TEXT BLOCK →
---*---
I have not yet seen how a migration path should work for switching out tracer implementations at scales.

As Ben mentioned on the call, should this be considered the fault of the spec or the nature of the problem itself? How would you solve this if there was no OpenTracing, and you had 10k apps instrumented with bespoke zipkin API and you wanted to switch to another tracing system with completely different libraries and a completely different API? Now I think that would be intractable problem to solve. If all your 10k apps are instrumented with OpenTracing, then the process you described is painful, but it's doable.

Fundamentally there are only two ways to solve this problem as far as I can see, either (a) follow the process you described and go through a migration period when two tracers are running in the apps, or (b) try to make the two tracing implementations interoperate. In this specific example (ironically), Jaeger tracers have the ability to read incoming Zipkin's B3 headers, and Jaeger backend has the ability to accept Zipkin data model for spans, so one could get away with interop instead of dual tracers. But that's only because Jaeger was originally built on parts of Zipkin and we had similar data models and wire propagation format. If you're trying to swap tracing systems that have more significant differences (very simple example: one uses uint64 trace IDs, the other string IDs), then interop is not possible, and dual-deployment migration is the only path.

Also, if we avoid extreme examples of 10k apps (per 80-20 rule the majority of companies have much fewer microservices, say less than a 100), then the dual-tracer approach becomes a lot more feasible and not as time consuming.
---*---
TASK STATEMENT →
Use the discussion of switching tracer implementations to answer these short questions.
(a) Which incoming headers can Jaeger tracers read?
(b) In the very simple example of more significant differences, what two kinds of trace IDs do the systems use?
(c) According to the 80-20 rule remark, the majority of companies have fewer than how many microservices?
---*---
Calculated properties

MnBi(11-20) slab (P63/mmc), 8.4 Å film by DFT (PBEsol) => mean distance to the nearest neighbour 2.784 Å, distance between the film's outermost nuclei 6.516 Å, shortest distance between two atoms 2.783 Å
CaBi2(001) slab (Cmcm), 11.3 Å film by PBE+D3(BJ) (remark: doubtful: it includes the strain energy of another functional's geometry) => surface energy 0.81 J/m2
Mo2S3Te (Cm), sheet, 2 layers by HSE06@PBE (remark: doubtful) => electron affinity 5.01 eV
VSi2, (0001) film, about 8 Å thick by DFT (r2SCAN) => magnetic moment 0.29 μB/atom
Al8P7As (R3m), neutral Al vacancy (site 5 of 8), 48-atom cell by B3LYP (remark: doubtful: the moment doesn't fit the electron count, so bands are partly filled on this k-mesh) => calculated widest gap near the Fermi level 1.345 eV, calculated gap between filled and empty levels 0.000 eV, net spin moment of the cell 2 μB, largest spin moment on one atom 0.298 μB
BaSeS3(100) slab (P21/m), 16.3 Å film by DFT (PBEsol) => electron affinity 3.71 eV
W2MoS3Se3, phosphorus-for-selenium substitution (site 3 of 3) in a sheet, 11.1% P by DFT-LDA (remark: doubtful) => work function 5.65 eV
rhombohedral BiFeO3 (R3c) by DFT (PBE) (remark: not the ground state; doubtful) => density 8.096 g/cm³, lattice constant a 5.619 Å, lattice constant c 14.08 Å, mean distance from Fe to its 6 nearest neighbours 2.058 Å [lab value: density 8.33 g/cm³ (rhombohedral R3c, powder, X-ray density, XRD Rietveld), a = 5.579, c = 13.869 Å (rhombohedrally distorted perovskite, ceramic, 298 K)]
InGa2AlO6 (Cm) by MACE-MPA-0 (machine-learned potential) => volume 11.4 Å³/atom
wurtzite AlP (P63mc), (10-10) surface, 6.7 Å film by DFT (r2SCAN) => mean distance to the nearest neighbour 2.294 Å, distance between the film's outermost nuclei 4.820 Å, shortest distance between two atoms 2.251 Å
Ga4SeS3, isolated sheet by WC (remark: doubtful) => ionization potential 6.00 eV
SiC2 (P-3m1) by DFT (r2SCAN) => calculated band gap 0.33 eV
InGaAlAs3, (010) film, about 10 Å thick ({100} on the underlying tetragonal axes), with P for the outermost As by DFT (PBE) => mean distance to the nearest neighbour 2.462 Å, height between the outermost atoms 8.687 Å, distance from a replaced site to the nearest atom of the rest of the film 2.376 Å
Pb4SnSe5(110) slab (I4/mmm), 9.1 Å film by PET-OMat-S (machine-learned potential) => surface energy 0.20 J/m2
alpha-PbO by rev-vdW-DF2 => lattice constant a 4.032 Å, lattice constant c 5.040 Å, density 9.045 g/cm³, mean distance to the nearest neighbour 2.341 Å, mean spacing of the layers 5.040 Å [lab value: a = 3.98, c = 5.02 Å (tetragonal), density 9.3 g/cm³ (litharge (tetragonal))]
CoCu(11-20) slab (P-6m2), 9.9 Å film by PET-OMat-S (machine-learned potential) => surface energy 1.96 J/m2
---*---
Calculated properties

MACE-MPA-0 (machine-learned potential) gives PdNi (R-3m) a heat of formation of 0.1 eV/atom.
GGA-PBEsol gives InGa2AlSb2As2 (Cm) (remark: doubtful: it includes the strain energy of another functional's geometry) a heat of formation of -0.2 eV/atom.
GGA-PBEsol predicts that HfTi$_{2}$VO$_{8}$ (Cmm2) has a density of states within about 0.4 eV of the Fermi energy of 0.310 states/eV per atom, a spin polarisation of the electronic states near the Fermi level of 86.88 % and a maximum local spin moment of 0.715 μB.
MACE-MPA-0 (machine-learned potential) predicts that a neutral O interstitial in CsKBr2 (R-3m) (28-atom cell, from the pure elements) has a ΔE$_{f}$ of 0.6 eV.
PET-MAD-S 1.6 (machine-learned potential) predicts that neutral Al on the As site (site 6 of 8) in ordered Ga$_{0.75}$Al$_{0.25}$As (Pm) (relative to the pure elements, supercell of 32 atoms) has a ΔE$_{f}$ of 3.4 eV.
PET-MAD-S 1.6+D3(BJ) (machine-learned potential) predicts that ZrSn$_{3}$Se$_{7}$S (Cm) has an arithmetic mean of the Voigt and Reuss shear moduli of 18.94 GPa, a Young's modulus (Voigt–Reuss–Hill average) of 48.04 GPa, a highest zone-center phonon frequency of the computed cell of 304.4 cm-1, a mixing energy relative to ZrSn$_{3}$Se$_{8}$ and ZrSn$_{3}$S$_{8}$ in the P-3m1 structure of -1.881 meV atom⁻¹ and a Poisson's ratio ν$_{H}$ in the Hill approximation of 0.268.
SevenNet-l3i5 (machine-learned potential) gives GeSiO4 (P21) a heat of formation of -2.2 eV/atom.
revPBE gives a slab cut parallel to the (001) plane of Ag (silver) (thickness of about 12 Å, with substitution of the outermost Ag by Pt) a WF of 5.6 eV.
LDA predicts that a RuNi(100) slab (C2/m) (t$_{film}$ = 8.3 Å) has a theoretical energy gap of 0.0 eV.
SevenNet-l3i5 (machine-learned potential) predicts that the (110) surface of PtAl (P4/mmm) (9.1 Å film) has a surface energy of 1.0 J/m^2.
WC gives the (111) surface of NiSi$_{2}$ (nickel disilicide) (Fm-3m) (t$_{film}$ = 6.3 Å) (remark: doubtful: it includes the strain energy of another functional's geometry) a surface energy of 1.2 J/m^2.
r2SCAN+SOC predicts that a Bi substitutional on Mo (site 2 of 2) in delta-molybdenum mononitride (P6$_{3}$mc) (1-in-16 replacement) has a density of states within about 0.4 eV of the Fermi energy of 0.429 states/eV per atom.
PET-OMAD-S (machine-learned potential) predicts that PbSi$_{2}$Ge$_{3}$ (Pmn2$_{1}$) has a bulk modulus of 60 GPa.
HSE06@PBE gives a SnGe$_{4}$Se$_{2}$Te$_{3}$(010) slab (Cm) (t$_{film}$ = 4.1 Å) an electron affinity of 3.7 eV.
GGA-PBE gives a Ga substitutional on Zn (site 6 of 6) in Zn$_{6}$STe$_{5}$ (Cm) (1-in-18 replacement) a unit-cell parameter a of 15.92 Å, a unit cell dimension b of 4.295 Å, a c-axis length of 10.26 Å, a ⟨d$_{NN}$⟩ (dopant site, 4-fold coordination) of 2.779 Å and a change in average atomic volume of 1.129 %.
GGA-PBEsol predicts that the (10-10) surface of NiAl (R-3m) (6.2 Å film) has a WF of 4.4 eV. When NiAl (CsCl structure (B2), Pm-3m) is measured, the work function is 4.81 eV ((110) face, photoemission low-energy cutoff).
---*---
REPLY TO THE TASK →
(a) Zipkin's B3 headers
(b) One uses uint64 trace IDs, the other string IDs
(c) 100